The instant invention relates to blade support structures which employ at least two blade lift cylinders 18a, 18b situated with at least one lift cylinder on each side of the vehicle axis. The blade lift system makes advantageous use of electro-hydraulic controls for the lift cylinders. It is also contemplated that a plurality of cylinders appropriately configured may substitute for a single cylinder on each side of the vehicle axis.

The invention will be described as applied to dozer blades configured with a push-beam 16 support. As known in the art a spherical bushing connection 22 or other known connection for each leg of the push beam at the connection of the push beam and blade permits movement about the connection in more than one plane. The lift cylinders 18a, 18b connect to the blade 12 also by a fitting permitting movement about the connection 20. According to such an arrangement, independently actuating lift cylinders 18a, 18b attached between the blade and vehicle results in a tilted blade. The lift cylinders are affixed to the dozer frame by a connection 24a, 24b of the well known trunion and yoke type.
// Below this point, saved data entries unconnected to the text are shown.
Machine-learning estimates, not calculations

Calculations on Fm3̄m YP(100)/Pm3̄m YZn(110) with ML-estimated r²SCAN+rVV10 yield a work of separation of 1.52 J/m².
With ML-estimated r²SCAN+rVV10, we obtain for Pnnm CuSe₂(001)/P3̄1m CaSb₂O₆(112̄0) (remark: this method failed a lab check: work of separation) a work of separation of 0.72 J/m².
Calculations on P6/mmm ThNi₂(0001)/Pnma YFeO₃(110) with ML-estimated r²SCAN+rVV10 (remark: this method failed a lab check: work of separation) yield a work of separation of 2.77 J/m².
With ML-estimated r²SCAN+rVV10, we obtain for Cmcm V₂B₃(010)/Pm3̄n V₃Ge(100) a work of separation of 4.96 J/m².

Machine-learning estimates, not calculations

fcc Pd (100) on a cubic Ir3Ge7 (100) substrate | ML-r2SCAN+rVV10 | interfacial work of separation: 3.72 J/m^2
P63/mmc Ti2GaC(0001) on Pnma PdGe(011) | ML-r2SCAN+rVV10 | interfacial work of separation: 3.62 J/m^2
tetragonal TaMoN (001) on a hexagonal CrSb (10-10) substrate | ML-r2SCAN+rVV10 | interfacial work of separation: 0.85 J/m^2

A dozer equipped as described herein may effect a blade tilt in response to a command or signal provided from the dozer operator without the necessity of separate blade tilting apparatus by independently extending (or retracting) one of the lift cylinders 18a, 18b, relative to the other lift cylinder 18b, 18a. The independent movement of the lift cylinders results in raising (or lowering) of the blade 12 on one side of the dozer axis relative to the other side, thereby effecting a change of blade tilt. Blade tilt may also be effected by operating lift cylinders in raising/lowering directions opposite one another.
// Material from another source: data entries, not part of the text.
Throughout this document, values are a machine-learned model's estimates of what the named functional would produce, not calculations or measurements. Some random noise has been added.

For the interfacial dopant segregation energy for a single Mn interstitial at the interface that Si(001) forms with Pt2Ge (remark: an idealized interface), the ML-predicted r2SCAN value is -1.42 eV.
What does ML-predicted r2SCAN give for the segregation energy (final minus initial energy as the dopant leaves the semiconductor interior for the best interface site) of In on the Ge sublattice at the interface that Ge(001) forms with Os (hcp) (remark: an idealized interface)? -0.8 eV.
The entry for the Hf3Ge2/Si(001) heterointerface hosting an extra Co atom between lattice sites (remark: an idealized interface) records the ML-predicted r2SCAN dopant segregation energy as -2.34 eV.
In this work, the segregation energy (negative when the best interface site is more stable than a site inside the semiconductor) for Ge at a site normally held by Si at the buried interface of Ag-covered Si(110) (remark: an idealized interface) at the ML-predicted r2SCAN level is about -0.09 eV.
For the Se-on-Si substitution at the interface that Si(110) forms with YRh5 (remark: an idealized interface), we find the ML-predicted r2SCAN solute segregation energy (energy with the dopant at its preferred interface site less that with it in the semiconductor) to be about -2.9 eV.
Note on an interface between Ni and Si(001) containing interstitial C (remark: an idealized interface): bulk-to-interface transfer energy (dopant energy at the best interface site minus that in the semiconductor) with ML-predicted r2SCAN is about -2.7 eV.
Question: For a single Pt interstitial sitting between the Nb3Ga film and the Si(111) surface (remark: an idealized interface), what is the solute segregation energy (energy with the dopant at its preferred interface site less that with it in the semiconductor) in ML-predicted r2SCAN? Answer: about -2.55 eV.
The entry for Mg on the Si sublattice at the interface of Si(001) with an overlayer of TiSb (remark: an idealized interface) records the ML-predicted r2SCAN segregation energy per dopant atom as about -2.5 eV.
In this work, the dopant segregation energy (best interface site relative to the semiconductor interior, negative if the interface is preferred) for a single Li interstitial in the interfacial region of PdGe/Si(001) (remark: an idealized interface) at the ML-predicted r2SCAN level is -0.59 eV.
The ML-predicted r2SCAN result for the bulk-to-interface segregation energy of an interstitial Au atom in the interfacial region of Rh2Ge (Co2Si type)/SiGe(001) (remark: an idealized interface) is -2.1 eV.
ML-predicted r2SCAN | a single C interstitial at the Si(111) face beneath a layer of CoSi (remark: an idealized interface) | interface segregation energy (lowest-energy interface site minus semiconductor bulk site) | -2.01 eV
This section concerns an interstitial Zn atom at the Si(111) face beneath a layer of Sc5Si3 (Mn5Si3 type) (remark: an idealized interface), whose bulk-to-interface segregation energy in ML-predicted r2SCAN is about -1.8 eV.
Within ML-predicted r2SCAN, the bulk-to-interface segregation energy for PtGe2 on Si(110) with As substituting for Si at the interface (remark: an idealized interface) comes to about -1.24 eV.
For an interface between Nb3Pt and Si(110) containing a single Pd interstitial (remark: an idealized interface), we find the ML-predicted r2SCAN dopant segregation energy to be -2.12 eV.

Additional hardware required in systems known in the art making use of lift cylinders for blade tilt in push beam style dozers include a means for by-pass of hydraulic fluid otherwise directed to the lift cylinders. When raising or lowering a blade that has been previously tilted as a result of the lift cylinders moving independently, the raising or lowering results in the cylinders operating in parallel. At maximum lift or maximum depth, a one of the cylinders necessarily reaches end-of-stroke before the other. In conventional cylinders, the hydraulic pressure is relieved by relief valves, either at each individual cylinder, or a by a central relief valve.

Electro-hydraulically controlled cylinders of the type suggested for use with the instant invention provide feed-back of the piston location to a controller. Pressure feedback is also available to the operator. When the piston reaches end-of-stroke, the feed-back controller may be programmed by suitable algorithm to close the hydraulic valve to the cylinder contemporaneously with the piston reaching the end-of-stroke position. The use of electro-hydraulically controlled cylinders save costs, reduce cylinder complexity, and eliminate a potential maintenance item by deletion of the by-pass valve.

The feed-back data of the location of the piston in the hydraulic cylinder is provided to an algorithm in a controller (not shown). The controller limits hydraulic fluid feed to pistons at their end-of-stroke. The controller activates pistons in parallel for lifting the blade, and separately to engage the tilt function.

Claims

1. A dozer comprising a blade adjustable for tilt by means of independently operable lift jacks.

2. The dozer of claim 1 where the independently operable lift jacks comprise electro-hydraulically controlled cylinders.

3. The dozer of claim 2 where blade tilt results from differential extension of the pistons of the lift jacks.

4. The dozer of claim 2 whereby the lift jacks are independently controlled by a suitable algorithm programmed into a controller.